Losing evidence is a poor start 4 August 2006
There are many disturbing factors from the ABC’s Australian Story on Phillip Walsham’s death.
Mr Walsham’s body was found beneath the pedestrian overpass near Stirling Railway Station in 1998 and in May this year, three men were convicted of his murder.*
Quite obviously, Australian Story’s coverage was skewed in favour of the defendants who have been sentenced to life imprisonment with a minimum of 10 years. However, it was presented under the umbrella of the program. It was presented as ‘an Australian story’ not so much as objective journalism.
In other words, it wasn’t Four Corners or the 7.30 Report providing a biased version of events.
The disturbing thing for me was the depiction of the WA Police and the Department of Public Prosecutions as incompetent or just plain careless.
Examples of evidence disappearing – whether by incompetence, accident or design – is a disgrace. The case has been going for eight years; the sentenced weren’t originally charged with Mr Walsham’s death; and a number of other reasons could account for the missing or lost material. But there should be no excuses.
The first copper who got to the scene of the deceased’s demise didn’t have film in his camera.
I have long believed that the WA Police rely too heavily on Crime Stoppers to get a result and, as depicted in these three episodes of Australian Story and recent cases involving Messrs Mallard, Christie, Button and Beamish, they – and the justice system which supported them – have an ordinary record.

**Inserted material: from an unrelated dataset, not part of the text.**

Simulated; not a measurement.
{"material": "amorphous SiO₂/largely crystalline HfO₂ with an oxide layer of 75% La and 25% Hg", "family": "dipole layers between amorphous silica and largely crystalline hafnia", "design": {"dopant": "La", "codopant": "Hg", "share": 25}, "added_cations_1e14_per_cm2": {"Hg": 1.81, "La": 5.44}, "method": "Learned potentials made this structure. NEP89 quenched the two films, and PET-MAD relaxed them, and then, with every mass set to 25 u, melted the middle of the stack at 5000 K, held it at 3200 K for 4.5 ps, cooled it to 1400 K in 9 ps and then to 100 K, and relaxed it. r²SCAN at 500 eV (PAW, Γ point, dipole correction) then relaxed it for up to 12 steps, towards 0.12 eV/Å. Atoms tagged 0 stayed where the potentials put them, and those tagged 2 moved as one body. The undoped stacks' and crystalline oxides' values were calculated beforehand in the DFT code, with the same PAW files. A threshold shift is the vacuum step of a blank, which is the same stack with a layer of HfO₂, less this stack's.", "check_against_measurements": "This method missed its check: for six elements, differences between mean shifts were 0.32 V off, where 0.25 was allowed and predicting no change gives 0.44. That supports a large change's direction, and not its size. The other quantities are unchecked. No measured shift was compared for Hg.", "limits": "There is no silicon channel, gate metal or fixed charge, and the layer was put at the interface by hand. The potentials have no explicit long-range electrostatics. PET-MAD's energies favour large dipoles more than r²SCAN's do, so it probably exaggerates differences between layers. The slab's free faces can set its gap. The melt's height is fixed by an assumed volume for each oxide, which the added thickness mostly repeats.", "note": "This is one small glass. Its step scatters from glass to glass by 0.6 to 1.2 V, depending on the layer, so only the mean of many is a prediction. A state's shares are as the DFT code divides it among the atoms, and another division would give other shares.", "zero_of_the_shifts": "The blank only adds HfO₂ to HfO₂, which should shift nothing, yet its vacuum step lies 0.26 ± 0.05 V from that of the stack with no layer, for an unknown cause. So the zero of these shifts is unsure by about that much, and those from the blank were mostly more negative than the measured ones.", "threshold_shift_of_all_cells_V": {"mean": -0.756, "standard_error": 0.068, "cells": 102, "mean_from_the_stack_with_no_layer": -0.483}, "r2SCAN": {"vacuum_step_hafnia_less_silica_eV": 0.445, "slab_gap_eV": 1.985, "highest_filled_state_shares": {"Si": 0.0, "O": 0.95, "Hf": 0.05, "La": 0.0, "Hg": 0.0}, "lowest_empty_state_shares": {"Si": 0.02, "O": 0.48, "Hf": 0.01, "La": 0.08, "Hg": 0.4}, "threshold_shift_V": -2.045, "largest_force_left_eV_per_angstrom": 2.483, "dopants": {"Hg": {"effective_coordination_number": 2.5, "oxygen_bond_angstrom": 2.081, "share_of_its_oxygens_on_Si": 0.33, "share_of_its_oxygens_on_Hf": 0.67}, "La": {"effective_coordination_number": 5.54, "oxygen_bond_angstrom": 2.461, "share_of_its_oxygens_on_Si": 0.15, "share_of_its_oxygens_on_Hf": 0.85}}, "Si_O_Si_bridges": 46, "oxygens_on_one_Si": 4, "O_O_bonds": 0}, "structure_from_the_learned_potentials": {"cell_angstrom": [10.5, 10.5, 29.0], "elements": "Si Si Si Si O Si O O O O O O O O Si O Si O O O O Si Si O Si O Si Si O Si O Si O O Si O O Si Si O Si O O O Si O Si O O O O O O O O Si O O O Si O O O O O O Si O O O Si O O O O Hf Hf Hf O O Hf O Hf O Hf O O Hf O O Hf Hf O O Hf Hf O O Hf Hf O O O O Hf O O Hf O Hf O O Hf O O O O O O O Hf O O O O Hf Hf O O O O O Hf Hf O O O O O O O O Hf Hf La O O O O O O La La O Hg O La O Hg La O La O", "tags": "1011010101001010100110011001000000101001000111001101111100101101010111101222222221111221111221211111112211122121212122121112112122111222121222221111111111111111111", "positions_angstrom": [[2.704, 8.015, 11.199], [0.029, 0.477, 6.006], [4.982, 2.362, 11.932], [1.197, 1.22, 9.646], [0.359, 4.674, 5.367], [9.016, 2.486, 10.765], [9.82, 3.483, 7.389], [8.282, 1.123, 11.309], [0.684, 6.24, 7.576], [6.674, 9.445, 11.475], [0.181, 1.954, 5.354], [3.672, 9.9, 7.658], [10.147, 7.64, 9.807], [10.15, 7.222, 5.378], [4.511, 3.9, 9.298], [7.643, 7.976, 5.456], [10.276, 6.269, 8.927], [6.54, 6.491, 7.254], [8.519, 3.264, 5.086], [4.678, 10.226, 9.949], [1.283, 8.448, 11.8], [5.299, 6.483, 8.266], [2.772, 0.63, 7.057], [6.277, 3.069, 12.511], [8.133, 10.051, 11.016], [7.267, 3.893, 7.308], [9.726, 9.904, 8.527], [1.989, 5.048, 10.703], [4.418, 3.445, 7.757], [9.18, 8.419, 5.882], [9.658, 9.838, 5.206], [4.358, 3.107, 6.187], [4.987, 6.878, 5.175], [2.139, 1.494, 8.285], [2.028, 2.521, 12.316], [1.559, 10.446, 6.214], [2.809, 8.373, 9.631], [0.732, 6.16, 5.946], [6.57, 6.749, 5.665], [5.243, 7.973, 8.873], [3.713, 6.039, 5.838], [9.44, 8.628, 7.501], [3.912, 6.239, 7.442], [4.977, 2.744, 10.323], [4.096, 9.106, 8.962], [2.761, 6.367, 11.384], [8.556, 4.02, 8.263], [9.779, 0.637, 7.45], [4.969, 0.758, 12.256], [9.876, 6.615, 12.27], [2.232, 6.563, 5.445], [10.408, 2.143, 9.932], [5.408, 5.285, 9.359], [9.25, 9.163, 11.764], [8.158, 3.17, 9.555], [10.241, 7.914, 11.461], [7.074, 5.351, 5.015], [8.817, 5.601, 8.586], [9.183, 3.47, 11.971], [9.993, 3.36, 5.777], [0.638, 5.336, 9.923], [3.601, 2.865, 12.637], [3.708, 4.437, 5.49], [0.582, 10.196, 9.414], [3.584, 1.677, 6.098], [1.542, 4.05, 11.88], [7.146, 3.866, 5.684], [3.011, 4.319, 9.724], [2.069, 1.466, 11.016], [8.379, 9.918, 9.415], [5.11, 9.884, 11.465], [5.812, 2.971, 5.453], [2.111, 2.568, 18.78], [0.84, 6.623, 23.932], [7.844, 6.623, 23.925], [4.344, 0.004, 22.454], [6.093, 2.669, 23.555], [7.843, 0.006, 22.456], [6.093, 4.139, 22.162], [9.595, 6.668, 21.969], [9.592, 2.668, 23.562], [6.103, 8.609, 19.699], [0.414, 9.211, 18.408], [9.097, 8.281, 18.897], [5.155, 5.707, 16.93], [6.094, 6.667, 21.969], [9.594, 4.14, 22.171], [4.395, 2.495, 16.704], [5.224, 7.261, 15.599], [4.346, 5.623, 20.38], [6.105, 0.065, 19.264], [7.844, 5.254, 22.452], [7.839, 3.816, 23.982], [2.094, 5.629, 17.987], [0.843, 5.256, 22.458], [0.978, 6.238, 16.212], [4.342, 10.499, 20.406], [6.823, 6.323, 17.986], [0.829, 4.057, 18.555], [2.753, 0.843, 19.529], [7.523, 1.538, 18.407], [5.464, 3.907, 17.876], [2.59, 1.42, 21.972], [2.592, 9.392, 22.171], [9.372, 1.192, 19.666], [0.728, 0.243, 20.202], [9.669, 3.092, 19.259], [0.841, 0.006, 22.458], [6.095, 1.416, 21.972], [6.036, 6.732, 19.805], [2.589, 6.67, 21.974], [0.653, 3.923, 16.567], [4.343, 5.255, 22.453], [4.483, 1.197, 18.302], [4.345, 6.621, 23.928], [8.744, 2.399, 15.966], [9.592, 9.391, 22.166], [4.344, 3.814, 23.98], [7.857, 5.724, 20.318], [6.094, 9.388, 22.165], [7.587, 0.813, 16.439], [6.282, 9.838, 17.382], [0.94, 5.304, 20.307], [0.842, 1.374, 23.933], [9.977, 0.445, 17.868], [9.663, 6.654, 19.822], [2.593, 2.668, 23.558], [8.38, 9.778, 15.552], [7.842, 9.065, 23.982], [0.84, 9.066, 23.983], [1.064, 7.81, 19.761], [2.881, 1.418, 15.998], [2.651, 6.538, 19.674], [2.592, 7.919, 23.559], [4.344, 9.063, 23.982], [0.843, 3.816, 23.985], [7.862, 0.102, 20.392], [7.843, 1.374, 23.932], [4.231, 7.107, 18.338], [4.342, 1.372, 23.927], [2.593, 4.141, 22.169], [9.592, 1.419, 21.975], [6.093, 7.917, 23.555], [9.592, 7.918, 23.555], [8.274, 7.715, 16.451], [4.038, 8.677, 11.953], [2.619, 7.403, 15.684], [1.56, 5.432, 14.427], [6.964, 5.098, 15.844], [9.641, 6.222, 15.365], [5.91, 1.716, 15.743], [4.054, 9.014, 16.704], [7.907, 3.955, 17.716], [0.312, 8.135, 16.794], [6.619, 3.945, 14.262], [9.801, 5.61, 18.143], [3.617, 6.126, 14.084], [2.366, 9.856, 18.226], [6.956, 6.407, 12.352], [10.05, 4.72, 13.598], [4.12, 4.441, 15.668], [0.671, 1.727, 15.825], [1.086, 2.165, 13.537]]}, "structure_after_r2SCAN": {"cell_angstrom": [10.5, 10.5, 29.0], "elements": "Si Si Si Si O Si O O O O O O O O Si O Si O O O O Si Si O Si O Si Si O Si O Si O O Si O O Si Si O Si O O O Si O Si O O O O O O O O Si O O O Si O O O O O O Si O O O Si O O O O Hf Hf Hf O O Hf O Hf O Hf O O Hf O O Hf Hf O O Hf Hf O O Hf Hf O O O O Hf O O Hf O Hf O O Hf O O O O O O O Hf O O O O Hf Hf O O O O O Hf Hf O O O O O O O O Hf Hf La O O O O O O La La O Hg O La O Hg La O La O", "tags": "1011010101001010100110011001000000101001000111001101111100101101010111101222222221111221111221211111112211122121212122121112112122111222121222221111111111111111111", "positions_angstrom": [[2.817, 7.979, 11.232], [0.029, 0.477, 6.006], [5.277, 2.372, 11.755], [1.255, 1.201, 9.653], [0.359, 4.674, 5.367], [9.168, 2.556, 10.874], [9.82, 3.483, 7.389], [8.438, 1.143, 11.361], [0.684, 6.24, 7.576], [6.788, 9.446, 11.53], [0.181, 1.954, 5.354], [3.672, 9.9, 7.658], [10.136, 7.577, 9.88], [10.15, 7.222, 5.378], [4.602, 3.877, 9.266], [7.643, 7.976, 5.456], [10.302, 6.229, 8.943], [6.54, 6.491, 7.254], [8.519, 3.264, 5.086], [4.807, 10.225, 9.935], [1.363, 8.324, 11.844], [5.299, 6.483, 8.266], [2.772, 0.63, 7.057], [6.532, 3.191, 12.245], [8.234, 10.077, 11.065], [7.267, 3.893, 7.308], [9.726, 9.904, 8.527], [2.106, 5.026, 10.673], [4.418, 3.445, 7.757], [9.18, 8.419, 5.882], [9.658, 9.838, 5.206], [4.358, 3.107, 6.187], [4.987, 6.878, 5.175], [2.139, 1.494, 8.285], [2.368, 2.504, 12.155], [1.559, 10.446, 6.214], [2.842, 8.453, 9.69], [0.732, 6.16, 5.946], [6.57, 6.749, 5.665], [5.239, 7.966, 8.879], [3.713, 6.039, 5.838], [9.44, 8.628, 7.501], [3.912, 6.239, 7.442], [5.182, 2.661, 10.138], [4.13, 9.136, 8.974], [2.92, 6.335, 11.295], [8.556, 4.02, 8.263], [9.779, 0.637, 7.45], [5.159, 0.809, 12.211], [9.889, 6.638, 12.419], [2.232, 6.563, 5.445], [10.535, 2.174, 10.019], [5.449, 5.288, 9.359], [9.358, 9.181, 11.828], [8.303, 3.24, 9.647], [10.315, 7.923, 11.488], [7.074, 5.351, 5.015], [8.817, 5.601, 8.586], [9.454, 3.467, 12.146], [9.993, 3.36, 5.777], [0.726, 5.35, 9.945], [3.914, 2.982, 12.39], [3.708, 4.437, 5.49], [0.581, 10.192, 9.428], [3.584, 1.677, 6.098], [1.69, 3.978, 11.824], [7.146, 3.866, 5.684], [3.104, 4.244, 9.724], [2.256, 1.395, 10.941], [8.419, 9.904, 9.465], [5.225, 9.896, 11.454], [5.812, 2.971, 5.453], [4.062, 2.378, 18.461], [2.752, 6.378, 23.698], [9.755, 6.377, 23.691], [6.255, -0.241, 22.22], [8.004, 2.423, 23.321], [9.754, -0.24, 22.222], [8.004, 3.894, 21.928], [11.506, 6.422, 21.735], [11.503, 2.423, 23.328], [8.061, 8.411, 19.389], [2.317, 9.043, 18.343], [10.994, 8.152, 18.848], [6.766, 5.472, 16.617], [8.006, 6.421, 21.735], [11.505, 3.894, 21.937], [5.795, 2.29, 16.607], [6.899, 6.97, 14.925], [6.248, 5.409, 20.11], [7.952, -0.098, 19.064], [9.755, 5.008, 22.218], [9.75, 3.571, 23.748], [3.905, 5.333, 17.734], [2.755, 5.01, 22.224], [2.538, 6.027, 16.127], [6.237, 10.271, 20.17], [8.513, 6.097, 17.639], [2.665, 3.793, 18.36], [4.631, 0.681, 19.404], [9.274, 1.391, 18.144], [7.037, 3.781, 17.569], [4.501, 1.174, 21.738], [4.503, 9.147, 21.937], [11.234, 1.05, 19.536], [2.634, 0.063, 20.014], [11.467, 2.937, 19.099], [2.752, -0.239, 22.224], [8.006, 1.171, 21.738], [7.898, 6.501, 19.552], [4.5, 6.425, 21.74], [2.237, 3.603, 16.43], [6.254, 5.009, 22.219], [6.287, 0.989, 18.081], [6.256, 6.376, 23.694], [10.215, 2.438, 15.726], [11.503, 9.145, 21.932], [6.255, 3.568, 23.746], [9.717, 5.517, 19.98], [8.005, 9.143, 21.931], [9.075, 0.813, 16.214], [8.014, 9.635, 17.095], [2.817, 5.043, 20.075], [2.754, 1.128, 23.699], [11.895, 0.292, 17.776], [11.582, 6.442, 19.651], [4.504, 2.422, 23.324], [10.354, 9.992, 15.506], [9.753, 8.819, 23.748], [2.751, 8.82, 23.749], [2.966, 7.553, 19.562], [4.435, 1.019, 15.845], [4.53, 6.265, 19.411], [4.503, 7.673, 23.325], [6.255, 8.818, 23.748], [2.754, 3.571, 23.751], [9.722, -0.079, 20.134], [9.754, 1.128, 23.697], [6.021, 6.936, 18.03], [6.253, 1.126, 23.693], [4.504, 3.895, 21.935], [11.504, 1.174, 21.741], [8.005, 7.671, 23.321], [11.503, 7.672, 23.321], [10.093, 7.909, 16.579], [4.135, 8.708, 11.958], [4.354, 6.977, 15.563], [2.708, 5.239, 14.244], [8.497, 4.792, 15.398], [11.048, 6.107, 15.452], [7.312, 1.525, 15.529], [5.682, 8.959, 16.439], [9.703, 3.951, 17.541], [2.082, 8.012, 16.662], [7.616, 3.499, 14.037], [11.717, 5.467, 17.937], [4.784, 5.663, 13.779], [4.269, 9.636, 18.124], [8.21, 6.668, 13.399], [10.868, 4.338, 13.981], [5.551, 4.203, 15.445], [2.088, 1.314, 15.704], [1.673, 2.081, 13.513]]}, "run_times": ["melt and quench of 2 cells with the learned potential PET-MAD, 64 runs (163 atoms): 2,840 to 6,545 s each on 4 vCPUs (AMD EPYC, Intel Xeon).", "r²SCAN relaxation, 112 runs (163 atoms): 130 to 1,193 s each on 16 vCPUs (AMD EPYC, Intel Xeon).", "HSE06 single point, 4 runs (163 atoms): 837 to 1,008 s each on 16 vCPUs (Intel Xeon)."]}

If eastern States law enforcement wasn’t equally challenged either through corruption allegations and other nasty stories, WA would look a laughing stock.
WA can safely be included in the group that includes the Federal Department which didn’t receive information about possible terrorist suspect Willie Brigitte until Monday morning (or was it Tuesday after a long weekend?), despite it being sent to them by French authorities the previous Friday night.
While Australia’s espionage team was probably having a barbecue, because it was the weekend and that’s what we do in Australia, Willie was quietly slipping out of town.
Gives you confidence in the system doesn’t it?
There is a quandary here. While I think WA Police officers are underpaid, I also think they have to improve their performance.
Their job is to protect people and catch crooks but they also have to look a bit laterally when doing it.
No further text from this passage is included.